At some point, megalomania, ego and vanity eventually give way to genuinely bizarre, deviant behavior and with Soft Power, singer/songwriter/producer Gonzales has found – and crossed – that point. On first listen to Soft Power, the average modern rock listener’s brain recoils in horror as the lead-off track “Working Together” replays every sappy sound of the Seventies from Bee Gees-esque harmonized vocals to weepy piano bar pattering to heart-warming but trite sentimentality. You find yourself hitting stop quickly. This can’t be right. There’s got to be a punch line in there that you missed. By the photo on the back cover of Soft Power, this man that looks like a walk-on extra in Rocky Horror Picture Show can’t be serious. You hit play again expecting the same opening song to not be there – but it is.
…And it isn’t a one-time diversion. There’s no chance that my reaction was unique, Gonzales stands alone in modern rock as a wholly unique figure; no one’s doing what he’s doing anymore and no one’s done it in a couple of decades. For the first six tracks of the album, the singer re-examines and faithfully reproduces the strains of such ivory-tinkling 1970s songwriters as Peter Cetera, Billy Vera and The Bee Gees complete with disco-issued, syncopated string sections that punctuate the end of verses and flourish through choruses in the up-tempo numbers and wail white-boy R&B in the slower ones. You want to cry because it’s so well-played but so anachronistically written and arranged that you don’t know what to make of it.
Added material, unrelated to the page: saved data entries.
formula & symmetry & case & functional & remark & result & expt. \\
\hline
NiSrNaH6 & F-43m, #216 & - & r2SCAN & - & net magnetic moment 0.00 μB/atom & - \\
FeLaSi & P4/nmm, #129 & no spin & r2SCAN & - & shear modulus 36.6 GPa; Young's modulus 90.2 GPa & - \\
Ga2Mg2SrN4 & Cm, #8 & (40-1) slab & r2SCAN & - & surface energy 1.20 J/m2 & - \\
ordered ZnSe0.2S0.8 & I-4m2, #119 & - & r2SCAN & - & density 4.40 g/cm³; energy above competing phases 6 meV/atom; cohesive energy 3.12 eV/atom & - \\
Ti5Fe3 & P4/mmm & - & r2SCAN & the magnetic order is undecided & net magnetic moment 0.05 μB/atom & - \\
NbTi3C4 & Cmmm, #65 & (201) slab & r2SCAN & - & surface energy 1.64 J/m2 & - \\
Sn2Bi2Te2S3 & P-3m1, #164 & (0001) slab & r2SCAN+rVV10 & - & surface energy 0.15 J/m2 & - \\
W2BaO6 & C2/m, #12 & - & r2SCAN & - & formation energy -2.55 eV/atom & - \\
V2SiO5 & I41/amd, #141 & - & HSE06 & - & net magnetic moment 0.00 μB/atom & - \\
Ni3Sn-type lanthanum trialuminide & - & - & r2SCAN & - & net magnetic moment 0.00 μB/atom & - \\
V5Ge3B & P63/mcm, #193 & no spin & r2SCAN & - & formation energy -0.50 eV/atom & - \\
Ta3TiC4 & Pm-3m, #221 & - & r2SCAN & - & density 12.17 g/cm³; energy above competing phases 1 meV/atom; cohesive energy 8.19 eV/atom; states at Fermi level 0.29 per eV per atom & - \\
Sc2NF & R-3m, #166 & - & r2SCAN & - & shear modulus 63 GPa; Young's modulus 160 GPa & - \\
Pt2CoTi & P4/mmm, #123 & - & r2SCAN+DMFT at 600 K with a fixed double counting, paramagnetic & - & paramagnet's gap by DMFT 0.0 eV; largest instantaneous local moment along one axis by DMFT 1.55 μB; paramagnet's largest lasting local moment along one axis by DMFT 0.47 μB & - \\
Ni2Ge & P63/mmc & - & r2SCAN & - & formation energy -0.23 eV/atom & Ni2Ge (Pnma): formation enthalpy -26.3 kcal/mol, or -0.38 eV/atom (298 K) \\
SnPd & Pm-3m, #221 & - & the RPA on formation and cohesion (on r2SCAN's orbitals) & - & cohesive energy by the RPA 3.85 eV per atom & - \\
CaNaAsO4 & Pnma, #62 & - & r2SCAN & - & volume 14.2 Å³/atom & volume 14.32 Å³/atom (173 K, diffraction) \\
ordered CuGaTe1.5Se0.5 & C2, #5 & - & r2SCAN+rVV10 & - & net magnetic moment 0.00 μB/atom & - \\
V3S & P42/nbc & - & r2SCAN & - & formation energy -0.63 eV/atom & - \\
24R-carborundum & R3m, #160 & - & HSE06 & - & calculated least direct gap 3.81 eV & SiC (cubic, F-43m): smallest direct gap 6.0 eV (300 K) \\
alpha-dicobalt silicide & - & (013) slab & r2SCAN & - & surface energy 2.08 J/m2 & - \\
AlFeSi2 & Cmcm, #63 & - & r2SCAN & - & shear modulus 98 GPa; Young's modulus 246 GPa & - \\
CuMn2V3(PO4)6 & P1 & - & HSE06 & - & calculated least direct gap 2.54 eV; density 3.43 g/cm³; energy above competing phases 31 meV/atom & - \\
BeLiKO2 & C2/c, #15 & - & r2SCAN & - & density 2.85 g/cm³; energy above competing phases 25 meV/atom; cohesive energy 4.57 eV/atom & - \\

Then it happens. With “Apology”, the image cracks and everything about this curious record snaps into focus: Gonzales isn’t an anachronism, what Soft Power represents is a potentially lethal combination of dry wit and remarkable instrumental prowess. “Apology” plays almost like a genuine apology to listeners for letting the joke go on so long (central line: “And all the reasons that I gave so I would not be the asshole that I am”) but there’s bliss waiting in the tracks beyond it and because of that one song too, the preceding production seems brilliant. Recontextualized in this way, “Slow Down” becomes an uproarious tribute to poor relationships and “Working Together” is still bad, but funny when you realize that your own involuntary reflex at listening isn’t the only gag.
As the album continues, the songs improve into the stark “Singing Something” and hilarious “Fortunately, Unfortunately” that are a little more rubber-faced in their mock modesty and maniacally funny in their oh-so-serious delivery. Listening to Soft Power after Gonzales’ jig is up is far more rewarding because listeners then understand where the shtick is going and why it somehow looks familiar: Gonzales is a very astute, very smart and very talented songwriter whose greatest joy is messing with his audience. Andy Kauffman would be proud.